* [Your task]: Go through the entries below from the first line and transcribe each one exactly, ending with the line that contains "F on O's site in amorphous In-Ga-Zn oxide (In:Ga:Zn = 1:3:6)".

□ □ □ □ □

DFT results

Within r2SCAN meta-GGA, fluorine substituting for oxygen in amorphous InGaZnO₄ (original O-site coordination: Ga, Zn and In at 1.84, 1.96 and 2.19 Å, respectively) (remark: a learned potential made the glass; not checked against measurements; one site in one model; in a larger cell the conduction band may take its electrons) is found to have a transition level (+/−) below E_c of -1.37 eV.

F on O's site in amorphous In-Ga-Zn oxide (In:Ga:Zn = 1:3:6) (at an O site originally bonded to Zn at 1.97 Å, Zn at 1.97 Å, Zn at 1.98 Å, Zn at 2.07 Å) was studied in r2SCAN meta-GGA (remark: a learned potential made the glass; not checked against measurements; one site in one model; in a larger cell the conduction band may take its electrons; the ion has left its site, so it's more like an interstitial near a neutral vacancy), where its transition level (+/−) below E_c equals -0.58 eV.

Within HSE06 (relaxed in HSE06), fluorine incorporated in place of oxygen in an amorphous oxide of In, Ga and Zn in the atomic ratio 5:1:3 (O site, d(O–Zn) = 1.90, 2.10 Å and d(O–In) = 2.11, 2.15 Å in the pristine structure) (remark: a learned potential made the glass; not checked against measurements; one site in one model) is found to have a transition level (+/−) below E_c of -1.37 eV.

interstitial H in amorphous In-Ga-Zn oxide (In:Ga:Zn = 5:1:6) (162-atom sample no. 6) was studied in HISS (remark: a learned potential made the glass; not checked against measurements), where its charge transition level ε(+1/-1) below the CBM using the lowest-energy site of each charge state (-1 state restricted to the hydride) equals -0.58 eV and its E_C − ε(+1/-1) with each charge state at its lowest-energy site equals -0.47 eV.

interstitial O₂ in a-InGaZnO with In:Ga:Zn = 4:2:3 (site: beside a void, form at q = 0: triplet O₂, metal bonds: none on either O) was studied in HSE06 (relaxed in HSE06) (remark: a learned potential made the glass; not checked against measurements, and a related check on crystals missed; one site in one model), where its transition level (0/2−) below E_c equals 0.78 eV, its acceptor level (0/−) below E_c equals 1.04 eV and its double acceptor level (−/2−) below E_c equals 0.52 eV.

O-site N in amorphous In-Zn mixed oxide ([In]:[Zn] = 2:1) (O site originally coordinated by Zn (2.09 Å) and three In (2.15, 2.17 and 2.21 Å)) was studied in HISS (remark: a learned potential made the glass; not checked against measurements, and a related check on crystals missed; a single hole may be bound too weakly; one site in one model), where its donor level (+/0) below E_c equals 0.38 eV, its acceptor level (0/−) below E_c equals 0.75 eV, its donor level (+/0) above E_v equals 2.31 eV and its acceptor level (0/−) above E_v equals 1.94 eV.

Within r2SCAN+rVV10+SOC, C on B's site beside P on N's site in free-standing monolayer h-BN (remark: the conduction band edge is a weakly bound state; such values missed their lab check) is found to have a donor level (+/0) below E_c of 3.26 eV and an acceptor level (0/−) below E_c of 0.20 eV.

Within HISS, oxygen vacancy in amorphous In–Ga–O (In:Ga = 1:5) (realization no. 1 of the 180-atom cell) (remark: a learned potential made the glass; not checked against measurements) is found to have an E_C − ε(+2/0) with each charge state at its lowest-energy site of 0.27 eV.

Within HSE06 hybrid DFT, oxygen vacancy in amorphous In–Ga–O (In:Ga = 3:1) (4 In in the first coordination shell of the O site, averaged over 6 sites) (remark: a learned potential made the glass; not checked against measurements; the RPA puts such levels lower in energy; leaves out sites that trap nothing; some of its traps are shallow in r2SCAN, and may ionise in a larger cell) is found to have an E_c − E(+2/0), both charge states taken after any downhill hop of -0.31 eV.

the V_O+H complex in a-InZnO with In:Zn = 1:2 (mean of the values at the individual sites) was studied in HISS (remark: a learned potential made the glass; not checked against measurements; some of its traps are shallow in r2SCAN, and may ionise in a larger cell), where its transition level (+/−) below E_c equals -0.72 eV and its E_c − E(+1/-1), both charge states taken after any downhill hop equals -0.76 eV.

fluorine incorporated in place of oxygen in an amorphous oxide of In, Ga and Zn in the atomic ratio 2:1:1 (in place of an O atom that was bonded to four In atoms at 2.10, 2.17, 2.19 and 2.38 Å) was studied in r2SCAN meta-GGA (remark: a learned potential made the glass; not checked against measurements; one site in one model; in a larger cell the conduction band may take its electrons; the ion has left its site, so it's more like an interstitial near a neutral vacancy), where its transition level (+/−) below E_c equals -0.86 eV.

Within r2SCAN meta-GGA, self-trapped holes (a peroxide at charge +2) in amorphous In2O3 (on atoms within a few Å of an O site at the top of the valence band, originally bonded to In at 2.06 Å, In at 2.12 Å, In at 2.35 Å) (remark: a learned potential made the glass; not checked against measurements, and a related check on crystals missed; one site in one model) is found to have a transition level (2+/0) below E_c of 0.70 eV and a transition level (2+/0) above E_v of 0.39 eV.

Within DD-PBE0, oxygen interstitial defect in amorphous In-Ga-Zn oxide of metal composition In:Ga:Zn = 2:1:3 (at a site where it rests at charge 0 as a peroxide ion, with O bonded to Ga at 1.91 Å, In at 2.38 Å, and O bonded to Zn at 2.01 Å, Zn at 2.02 Å, Zn at 2.15 Å) (remark: a learned potential made the glass; not checked against measurements, and a related check on crystals missed; one site in one model; includes a lasting rearrangement of the glass) is found to have a transition level (0/2−) below E_c of 1.12 eV and a transition level (0/2−) above E_v of 1.78 eV.

Within HSE06 (relaxed in HSE06), O-site N in amorphous In-Zn mixed oxide ([In]:[Zn] = 1:5) (mean of the values at the individual sites) (remark: a learned potential made the glass; not checked against measurements, and a related check on crystals missed) is found to have a donor level (+/0) below E_c of 0.44 eV, an acceptor level (0/−) below E_c of 0.71 eV, a transition level (+/−) above E_v of 1.47 eV, a donor level (+/0) above E_v of 1.65 eV and an acceptor level (0/−) above E_v of 1.37 eV.

Within HISS, F on O's site in amorphous In-Ga-Zn oxide (In:Ga:Zn = 2:2:1) (at an O site originally bonded to In at 2.04 Å, In at 2.06 Å, In at 2.07 Å) (remark: a learned potential made the glass; not checked against measurements; one site in one model) is found to have a transition level (+/−) below E_c of -0.34 eV.

STHs (O-O peroxide defect, q = +2) in a-In-Zn-O (In/Zn = 1/1) (residing within a few Å of an O atom with states at the top of the valence band, original first shell: 2 Zn at 1.91 and 1.95 Å, 1 In at 2.09 Å) was studied in HISS (remark: a learned potential made the glass; not checked against measurements, and a related check on crystals missed; one site in one model), where its transition level (2+/0) below E_c equals 1.83 eV and its transition level (2+/0) above E_v equals 1.06 eV.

DFT results

Compound  Symmetry  Case  Theory  Remark  Result  lab value
AlTaSe2Te2  -  sheet, +3% uniaxial strain along a shortest lattice vector, other dimensions held  GGA-PBE  doubtful: the gap is so narrow that the bands may be crossed or inverted  calculated lowest direct bandgap 0.282 eV  -
MoWS$_2$Se$_2$  -  two-dimensional (2D) nanosheet, +3.2% equibiaxial in-plane strain  GGA-PBE  -  ⟨d$_{NN}$⟩ 2.476 Å; out-of-plane distance between the outermost atoms 3.374 Å; shortest Se–neighbor distance in the first coordination shell 2.558 Å; first-shell Se bond distance (max.) 2.592 Å  -
HgZnTe2  P3m1  -  PET-OMat-S+D3(BJ) (machine-learned potential)  -  ΔE$_f$ -0.21 eV per atom  -
NiO (nickel monoxide)  No. 131  [100] axis strained uniaxially by -1%  GGA-PBE  without LO-TO splitting  maximum zone-center phonon frequency (no LO-TO splitting) 642 cm-1  unstrained NiO (R-3m): highest zone-centre phonon 398.6 cm⁻¹ (295 K, infrared reflectivity)
Rb$_3$Cs$_3$O$_2$Br$_2$  No. 69  -  HSE06@PBE  -  calculated electronic band gap 1.67 eV  -
HfSi$_4$C$_3$Ge$_2$  No. 160  -  LDA  -  DOS within ~0.2 eV of E$_F$ 0.316 states/eV per atom  -
WO$_3$ (tungstic oxide)  No. 221  -  GGA-PBE  -  V/N 14.1 Å3/atom  WO3 (P21/c): volume 13.22 Å³/atom (diffraction)
HgZnS$_2$  No. 115  [100] axis strained uniaxially by +0.75%  HSE  -  calculated lowest direct bandgap 1.629 eV  -
ZnCdSSe  No. 156  [0001] axis strained uniaxially by -2.4%  PET-MAD-S 1.6 (machine-learned potential)  -  energy relative to the unstrained structure 3.652 meV/atom; tension-positive uniaxial stress -1.982 GPa  -
Sc$_2$BN$_3$  No. 164  -  GGA-PBE  doubtful: so small a gap may close between the k-points  calculated electronic band gap 0.04 eV  -
CsBa2Br5  I4/mcm  -  GGA-PBE  -  V/N 40.6 Å3/atom  CsBa2Br5 (P21/c): volume 37.36 Å³/atom (diffraction)
HfZrO$_4$ (HZO)  No. 4  -  revPBE  -  calculated lowest direct bandgap 3.755 eV  -
InSc$_2$N$_3$  No. 123  -  PET-MAD-S 1.6 (machine-learned potential)  -  shear modulus (VRH average) 134.4 GPa; E$_{VRH}$ 326.9 GPa; elastic tensor component C$_{11}$ 393.6 GPa; elastic tensor component C$_{12}$ 70.73 GPa; elastic tensor component C$_{13}$ 116.0 GPa; elastic tensor component C$_{33}$ 332.9 GPa  -
Sb$_4$PO$_4$I  No. 12  -  HSE  -  calculated lowest direct bandgap 0.581 eV  -
HfWS$_4$  No. 164  in the WMoS$_4$ lattice  PBE+D3(BJ)  -  DOS within ~0.4 eV of E$_F$ 0.195 states/eV per atom  -
Co$_4$Mn$_3$  No. 166  -2% (0001) biaxial strain  LDA  -  a-axis length 2.345 Å; lattice parameter c 41.74 Å; density 10.04 g cm⁻³; ⟨d$_{NN}$⟩ 2.345 Å; shortest Co–neighbor distance in the first coordination shell 2.345 Å; first-shell Co bond distance (max.) 2.434 Å  -
Pb$_2$FeLi$_6$  No. 189  -  GGA-PBEsol  -  DOS within ~0.2 eV of E$_F$ 0.814 states/eV per atom; spin polarisation of the electronic states near the Fermi level -65.41 %; largest on-site spin moment 2.772 μB  -
AlB$_2$As$_3$  No. 156  (0001)-plane biaxial strain: +1.6%, cell clamped out of plane  r²SCAN+rVV10  -  DOS within ~0.4 eV of E$_F$ 0.199 states/eV per atom; energy relative to the unstrained structure 8.438 meV/atom; ⟨σ$_∥$⟩ (tension positive) 4.719 GPa  -
Ga$_5$Hg  No. 187  -  revTPSS  -  DOS within ~0.2 eV of E$_F$ 0.345 states/eV per atom  -
4H-silicon carbide  No. 186  initial structure: P63mc  GGA-PBE  -  calculated electronic band gap 2.22 eV  band gap 3.3 eV (4H, indirect)
TaC  P63/mmc  started as NiAs type  PET-OMat-S (machine-learned potential)  -  bulk elastic modulus 279 GPa  TaC (Fm-3m): bulk modulus 344 GPa (room-temperature experiment of Brown et al. 1966)
RuFe  No. 123  [100] axis strained uniaxially by -1%  SevenNet-l3i5 (machine-learned potential)  -  frequency of the lowest Γ-point optical mode (negative values denote imaginary frequencies) 102.3 cm-1  -
CdPbTe2  P3m1  -  mBJ  doubtful  orientationally averaged effective hole mass (harmonic average) 0.569 m0  -
Rh (metallic rhodium)  -  -  GFN1-xTB (tight binding)  -  shear modulus (VRH average) 86.39 GPa; E$_{VRH}$ 225.5 GPa; elastic tensor component C$_{11}$ 299.4 GPa; elastic tensor component C$_{12}$ 140.0 GPa; elastic tensor component C$_{44}$ 91.14 GPa; ν$_{VRH}$ 0.305  shear modulus 153 GPa, Young's modulus 378.93 GPa (A1), C11 413 GPa (fcc, 300 K), C12 194 GPa (fcc, 300 K), C44 184.1 GPa (single crystal, 300 K), Poisson's ratio 0.26 (fcc)
Al$_2$Sc$_3$YN$_6$  No. 5  -2% (001) biaxial strain  GGA-PBE  -  first-shell N bond distance (max.) 2.316 Å; strain perpendicular to the (001) plane 0.816 %  -
ZnSnO$_3$ (zinc metastannate)  No. 8  -  MACE-MPA-0 (machine-learned potential)  without LO-TO splitting  maximum zone-center phonon frequency (no LO-TO splitting) 649 cm-1  -
La$_8$N$_4$S$_3$Se$_3$  No. 6  -  CHGNet 0.3.0 (machine-learned potential)  -  V/N 25.9 Å3/atom  -
Mg3CdZn2Te6  P3m1  -  r²SCAN  doubtful: it includes the strain energy of another functional's geometry  ΔE$_f$ -0.79 eV per atom  -
Zn$_4$CuRu  No. 191  -  SevenNet-0 (machine-learned potential)  -  shear modulus (VRH average) 19.80 GPa; E$_{VRH}$ 56.18 GPa; elastic tensor component C$_{11}$ 149.4 GPa; elastic tensor component C$_{12}$ 120.2 GPa; elastic tensor component C$_{13}$ 87.94 GPa; elastic tensor component C$_{33}$ 146.8 GPa  -
Al$_2$SeS  -  two-dimensional (2D) nanosheet  GGA-PBEsol  -  calculated electronic band gap 2.00 eV  -
Na2CoNiO4  P-3m1  +0.8% biaxial strain in the (0001) plane  CHGNet 0.3.0 (machine-learned potential)  -  V/N 10.7 Å3/atom  -
PdAu$_4$Ag  No. 187  pressurized to 9 GPa  GGA-PBEsol  -  a-axis length 4.539 Å; lattice parameter c 5.438 Å; density 17.15 g cm⁻³; ⟨d$_{NN}$⟩ 2.649 Å; shortest Pd–neighbor distance in the first coordination shell 2.621 Å; first-shell Pd bond distance (max.) 2.950 Å  -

□ □ □ □ □

* [Answer space]:
DFT results

Within r2SCAN meta-GGA, fluorine substituting for oxygen in amorphous InGaZnO₄ (original O-site coordination: Ga, Zn and In at 1.84, 1.96 and 2.19 Å, respectively) (remark: a learned potential made the glass; not checked against measurements; one site in one model; in a larger cell the conduction band may take its electrons) is found to have a transition level (+/−) below E_c of -1.37 eV.

F on O's site in amorphous In-Ga-Zn oxide (In:Ga:Zn = 1:3:6) (at an O site originally bonded to Zn at 1.97 Å, Zn at 1.97 Å, Zn at 1.98 Å, Zn at 2.07 Å) was studied in r2SCAN meta-GGA (remark: a learned potential made the glass; not checked against measurements; one site in one model; in a larger cell the conduction band may take its electrons; the ion has left its site, so it's more like an interstitial near a neutral vacancy), where its transition level (+/−) below E_c equals -0.58 eV.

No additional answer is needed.